Increase Efficiency of Function That Checks Number of Sphere Intersections

Question:

I have a function that takes in 2 sets of spheres. Each set may have different lengths. It checks all the spheres in set B that DO NOT intersect with ANY of the spheres in set A. In the picture below, I want to find the number of red spheres that do not intersect with the blue.

enter image description here

The code does the following:

  1. It takes all possible distances between pairwise combinations of coordinates
  2. It computes the distances between each of them
  3. It appends all the coordinates in b where its pairwise distances (with a) are less than twice the radius to list1
  4. If it is greater than twice the radius, then it appends the b’s coords to list2
  5. It then removes all the points from list2 that are in list1.

Here is the code:

def check_presence(comparison, safeones):
  for array in safeones:
    if (array == b).all():
      return True
  return False

def circle_intersection(a, b, r): #a (query) returns outliers of the comparison
    count = 0
    safeones = [] #safe points of the comparison
    questionableones = []
    for i in range(len(a)):
        for j in range(len(b)):
          dist = math.sqrt((a[i][0]-b[j][0])**2 + (a[i][1]-b[j][1])**2)
          if dist < 2 * r:
            safeones.append(b[j])         
          else:
            if not check_presence(b, safeones):
              questionableones.append(b[j])
    safeones = list(set([tuple(i) for i in safeones]))
    safeones = [list(i) for i in safeones]
    questionableones = list(set([tuple(i) for i in questionableones]))
    questionableones = [list(i) for i in questionableones]
    outliers = [i for i in questionableones if i not in safeones]
    
    return len(outliers)

The problem is that this function checks for ALL POSSIBLE combinations, and it is not necessary to find just the spheres that do not intersect. I am trying to figure out how to decrease computational power… something like an early stopping method that allows me to exit out of just the second for loop if we know that the sphere in set B intersects with at least one of set A’s.

I have tried:

def check_presence(comparison, safeones):
  for array in safeones:
    if (array == b).all():
      return True
  return False

def circle_intersection(a, b, r): #a (query) returns outliers of the comparison
    count = 0
    safeones = [] #safe points of the comparison
    questionableones = []
    for i in range(len(b)):
        for j in range(len(a)):
          dist = math.sqrt((b[i][0]-a[j][0])**2 + (b[i][1]-a[j][1])**2)
          print(dist)
          if dist < 2 * r:
            break     
          else:
            questionableones.append(b[i])
            
    questionableones = list(set([tuple(i) for i in questionableones]))
    questionableones = [list(i) for i in questionableones]
           
    return len(questionableones)

But this outputs a value that seems too high, and not sure why. Please help.
═══
Exercise brief
According to the post on counting sphere intersections, to which list does the code append all the coordinates in b whose pairwise distances with a are less than twice the radius?
═══
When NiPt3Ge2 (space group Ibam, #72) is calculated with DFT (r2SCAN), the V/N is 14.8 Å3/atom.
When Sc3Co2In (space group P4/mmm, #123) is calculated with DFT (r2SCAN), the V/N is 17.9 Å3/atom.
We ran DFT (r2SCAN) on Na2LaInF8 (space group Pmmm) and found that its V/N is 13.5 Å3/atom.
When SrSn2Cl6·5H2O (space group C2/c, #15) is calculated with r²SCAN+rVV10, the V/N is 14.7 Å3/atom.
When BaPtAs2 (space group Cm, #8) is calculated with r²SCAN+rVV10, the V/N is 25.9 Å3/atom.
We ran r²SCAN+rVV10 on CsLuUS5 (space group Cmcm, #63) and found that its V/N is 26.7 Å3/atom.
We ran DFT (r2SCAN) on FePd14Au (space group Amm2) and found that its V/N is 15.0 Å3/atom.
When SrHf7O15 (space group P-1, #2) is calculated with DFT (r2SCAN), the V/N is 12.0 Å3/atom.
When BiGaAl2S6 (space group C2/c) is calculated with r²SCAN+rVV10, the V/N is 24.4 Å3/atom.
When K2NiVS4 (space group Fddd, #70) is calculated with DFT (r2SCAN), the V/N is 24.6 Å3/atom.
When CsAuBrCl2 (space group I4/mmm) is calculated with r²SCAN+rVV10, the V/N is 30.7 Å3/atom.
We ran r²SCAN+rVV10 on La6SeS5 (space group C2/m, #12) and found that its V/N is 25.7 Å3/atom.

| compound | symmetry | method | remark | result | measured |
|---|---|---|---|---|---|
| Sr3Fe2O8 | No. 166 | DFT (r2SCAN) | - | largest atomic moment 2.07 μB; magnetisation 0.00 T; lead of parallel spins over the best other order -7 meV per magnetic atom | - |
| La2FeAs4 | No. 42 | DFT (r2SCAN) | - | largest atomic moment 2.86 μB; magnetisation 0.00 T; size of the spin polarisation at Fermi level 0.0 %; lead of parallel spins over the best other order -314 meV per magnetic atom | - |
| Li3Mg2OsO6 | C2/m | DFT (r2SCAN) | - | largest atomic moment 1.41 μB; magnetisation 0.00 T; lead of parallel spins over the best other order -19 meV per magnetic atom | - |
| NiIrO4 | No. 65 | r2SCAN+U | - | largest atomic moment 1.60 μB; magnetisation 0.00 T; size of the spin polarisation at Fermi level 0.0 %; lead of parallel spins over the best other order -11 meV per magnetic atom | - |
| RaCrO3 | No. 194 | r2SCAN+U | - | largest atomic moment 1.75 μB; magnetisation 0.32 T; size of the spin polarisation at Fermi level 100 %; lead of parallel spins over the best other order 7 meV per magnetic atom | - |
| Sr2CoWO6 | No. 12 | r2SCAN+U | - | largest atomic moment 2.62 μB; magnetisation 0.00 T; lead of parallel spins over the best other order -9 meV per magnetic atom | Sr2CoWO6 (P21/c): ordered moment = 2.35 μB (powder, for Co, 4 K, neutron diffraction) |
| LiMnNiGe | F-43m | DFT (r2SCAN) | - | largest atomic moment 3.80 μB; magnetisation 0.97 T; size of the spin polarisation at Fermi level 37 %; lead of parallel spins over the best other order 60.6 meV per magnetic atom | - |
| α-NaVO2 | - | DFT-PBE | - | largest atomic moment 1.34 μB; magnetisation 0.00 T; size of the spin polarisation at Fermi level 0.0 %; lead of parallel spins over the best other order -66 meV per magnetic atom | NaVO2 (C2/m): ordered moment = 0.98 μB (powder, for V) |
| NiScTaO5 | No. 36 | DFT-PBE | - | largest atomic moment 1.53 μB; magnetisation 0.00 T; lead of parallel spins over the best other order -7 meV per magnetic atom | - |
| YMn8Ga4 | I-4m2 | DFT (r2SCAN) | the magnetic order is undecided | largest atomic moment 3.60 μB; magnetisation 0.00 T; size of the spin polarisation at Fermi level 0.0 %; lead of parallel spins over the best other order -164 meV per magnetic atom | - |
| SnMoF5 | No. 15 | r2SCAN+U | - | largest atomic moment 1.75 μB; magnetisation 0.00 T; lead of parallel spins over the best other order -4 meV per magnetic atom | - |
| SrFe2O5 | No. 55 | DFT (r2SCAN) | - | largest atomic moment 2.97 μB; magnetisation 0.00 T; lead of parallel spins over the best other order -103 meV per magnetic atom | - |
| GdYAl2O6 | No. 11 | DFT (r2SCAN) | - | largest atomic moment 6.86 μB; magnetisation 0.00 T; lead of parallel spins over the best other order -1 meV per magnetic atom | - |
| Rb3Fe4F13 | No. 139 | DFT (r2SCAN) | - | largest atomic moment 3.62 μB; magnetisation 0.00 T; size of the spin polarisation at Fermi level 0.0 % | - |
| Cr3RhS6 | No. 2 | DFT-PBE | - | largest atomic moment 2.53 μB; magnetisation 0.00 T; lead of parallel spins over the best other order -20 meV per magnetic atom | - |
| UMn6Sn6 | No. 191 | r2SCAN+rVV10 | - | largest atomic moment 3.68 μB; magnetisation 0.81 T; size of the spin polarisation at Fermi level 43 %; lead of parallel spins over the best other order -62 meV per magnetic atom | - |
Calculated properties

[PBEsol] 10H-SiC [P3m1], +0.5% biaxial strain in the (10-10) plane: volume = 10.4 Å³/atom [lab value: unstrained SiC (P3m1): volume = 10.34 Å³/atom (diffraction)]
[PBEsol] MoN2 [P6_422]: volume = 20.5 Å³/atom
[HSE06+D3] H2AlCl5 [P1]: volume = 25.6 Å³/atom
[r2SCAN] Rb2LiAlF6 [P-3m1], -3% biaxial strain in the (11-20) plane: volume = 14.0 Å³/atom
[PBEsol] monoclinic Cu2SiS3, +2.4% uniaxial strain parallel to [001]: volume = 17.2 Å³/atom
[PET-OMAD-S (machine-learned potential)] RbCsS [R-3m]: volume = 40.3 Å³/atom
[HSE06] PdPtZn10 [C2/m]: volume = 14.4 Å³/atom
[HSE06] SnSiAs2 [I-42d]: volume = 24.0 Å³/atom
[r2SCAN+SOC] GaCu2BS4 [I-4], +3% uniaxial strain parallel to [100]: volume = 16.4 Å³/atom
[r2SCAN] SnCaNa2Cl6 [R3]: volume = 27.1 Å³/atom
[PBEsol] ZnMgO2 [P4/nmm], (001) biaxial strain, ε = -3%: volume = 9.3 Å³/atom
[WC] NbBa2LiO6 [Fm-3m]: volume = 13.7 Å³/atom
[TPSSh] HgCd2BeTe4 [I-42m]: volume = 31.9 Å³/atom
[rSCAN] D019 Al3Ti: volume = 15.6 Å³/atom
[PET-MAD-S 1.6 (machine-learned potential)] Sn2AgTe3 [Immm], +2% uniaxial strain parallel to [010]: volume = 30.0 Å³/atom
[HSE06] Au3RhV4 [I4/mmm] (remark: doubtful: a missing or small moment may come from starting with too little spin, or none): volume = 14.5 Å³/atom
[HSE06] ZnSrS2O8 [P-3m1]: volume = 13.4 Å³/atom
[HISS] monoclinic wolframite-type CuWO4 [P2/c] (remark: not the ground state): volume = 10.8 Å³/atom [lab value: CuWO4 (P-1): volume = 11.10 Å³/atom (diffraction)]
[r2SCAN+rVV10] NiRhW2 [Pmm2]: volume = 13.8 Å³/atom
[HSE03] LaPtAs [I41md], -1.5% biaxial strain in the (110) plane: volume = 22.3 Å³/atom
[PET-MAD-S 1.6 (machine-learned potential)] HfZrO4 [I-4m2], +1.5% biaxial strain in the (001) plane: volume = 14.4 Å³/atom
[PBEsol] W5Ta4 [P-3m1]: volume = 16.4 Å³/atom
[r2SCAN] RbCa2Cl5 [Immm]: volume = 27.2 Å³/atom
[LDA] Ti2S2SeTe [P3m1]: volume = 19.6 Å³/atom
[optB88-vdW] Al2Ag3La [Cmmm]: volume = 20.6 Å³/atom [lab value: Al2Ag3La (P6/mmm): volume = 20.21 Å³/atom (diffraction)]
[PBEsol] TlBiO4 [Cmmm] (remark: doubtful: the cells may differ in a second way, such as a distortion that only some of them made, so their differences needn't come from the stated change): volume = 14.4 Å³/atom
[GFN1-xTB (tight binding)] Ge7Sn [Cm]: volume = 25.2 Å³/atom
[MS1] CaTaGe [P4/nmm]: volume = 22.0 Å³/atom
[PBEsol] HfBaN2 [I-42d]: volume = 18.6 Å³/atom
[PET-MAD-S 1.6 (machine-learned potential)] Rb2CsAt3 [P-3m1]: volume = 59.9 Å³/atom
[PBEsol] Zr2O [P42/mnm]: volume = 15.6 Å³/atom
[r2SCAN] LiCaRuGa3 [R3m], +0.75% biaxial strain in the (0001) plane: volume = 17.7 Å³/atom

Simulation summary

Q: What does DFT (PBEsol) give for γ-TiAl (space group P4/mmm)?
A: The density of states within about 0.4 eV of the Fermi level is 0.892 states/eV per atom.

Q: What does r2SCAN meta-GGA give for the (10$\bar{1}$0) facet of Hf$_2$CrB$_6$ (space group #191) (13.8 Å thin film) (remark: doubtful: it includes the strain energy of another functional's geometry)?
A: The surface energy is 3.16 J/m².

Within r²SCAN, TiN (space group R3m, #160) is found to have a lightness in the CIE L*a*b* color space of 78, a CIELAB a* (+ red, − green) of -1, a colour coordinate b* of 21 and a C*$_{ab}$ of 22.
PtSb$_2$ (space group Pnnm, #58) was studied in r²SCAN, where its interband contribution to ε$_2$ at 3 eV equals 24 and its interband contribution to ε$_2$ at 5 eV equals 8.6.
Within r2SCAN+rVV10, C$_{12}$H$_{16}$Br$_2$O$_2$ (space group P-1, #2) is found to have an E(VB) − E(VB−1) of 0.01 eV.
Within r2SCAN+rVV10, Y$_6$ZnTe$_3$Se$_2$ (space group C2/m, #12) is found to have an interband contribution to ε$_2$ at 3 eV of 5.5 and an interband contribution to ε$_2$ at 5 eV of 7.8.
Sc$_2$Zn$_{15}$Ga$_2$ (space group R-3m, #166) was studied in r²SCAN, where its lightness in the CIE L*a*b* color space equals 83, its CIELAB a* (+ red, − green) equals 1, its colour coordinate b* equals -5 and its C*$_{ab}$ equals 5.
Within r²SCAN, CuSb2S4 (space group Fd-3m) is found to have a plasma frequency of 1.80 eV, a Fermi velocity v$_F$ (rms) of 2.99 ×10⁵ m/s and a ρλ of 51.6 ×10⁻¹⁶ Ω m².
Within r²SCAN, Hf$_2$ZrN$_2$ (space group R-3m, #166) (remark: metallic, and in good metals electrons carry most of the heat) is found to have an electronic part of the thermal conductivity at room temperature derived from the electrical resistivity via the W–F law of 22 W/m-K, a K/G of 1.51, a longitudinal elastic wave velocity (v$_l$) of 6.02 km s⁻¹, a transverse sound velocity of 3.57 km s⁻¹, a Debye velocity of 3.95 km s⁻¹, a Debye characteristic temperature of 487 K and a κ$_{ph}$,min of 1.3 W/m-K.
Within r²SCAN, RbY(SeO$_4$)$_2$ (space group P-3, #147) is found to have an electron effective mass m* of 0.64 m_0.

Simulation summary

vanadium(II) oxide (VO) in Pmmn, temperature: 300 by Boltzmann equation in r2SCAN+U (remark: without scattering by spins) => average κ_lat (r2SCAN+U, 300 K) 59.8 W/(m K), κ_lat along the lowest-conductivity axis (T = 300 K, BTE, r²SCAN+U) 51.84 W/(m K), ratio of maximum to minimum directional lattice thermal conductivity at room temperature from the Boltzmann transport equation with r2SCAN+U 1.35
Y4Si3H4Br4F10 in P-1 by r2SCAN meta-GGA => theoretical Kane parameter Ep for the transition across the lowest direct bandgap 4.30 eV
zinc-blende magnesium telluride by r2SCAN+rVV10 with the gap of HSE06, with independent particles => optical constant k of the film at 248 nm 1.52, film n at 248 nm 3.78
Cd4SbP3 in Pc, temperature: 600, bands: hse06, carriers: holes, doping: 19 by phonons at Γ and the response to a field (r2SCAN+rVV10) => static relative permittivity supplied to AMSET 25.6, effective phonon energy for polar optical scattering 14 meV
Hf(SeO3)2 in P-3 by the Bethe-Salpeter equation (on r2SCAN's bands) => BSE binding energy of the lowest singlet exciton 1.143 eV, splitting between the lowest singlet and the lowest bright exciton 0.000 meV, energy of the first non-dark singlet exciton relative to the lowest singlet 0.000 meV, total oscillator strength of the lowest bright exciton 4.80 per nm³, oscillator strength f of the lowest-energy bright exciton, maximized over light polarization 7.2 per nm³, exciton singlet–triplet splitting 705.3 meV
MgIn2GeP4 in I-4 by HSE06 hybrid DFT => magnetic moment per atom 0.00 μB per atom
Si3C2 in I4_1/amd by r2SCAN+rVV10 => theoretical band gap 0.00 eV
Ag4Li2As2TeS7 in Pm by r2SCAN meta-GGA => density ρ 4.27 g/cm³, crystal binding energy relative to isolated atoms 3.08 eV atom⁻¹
═══
Written response
list1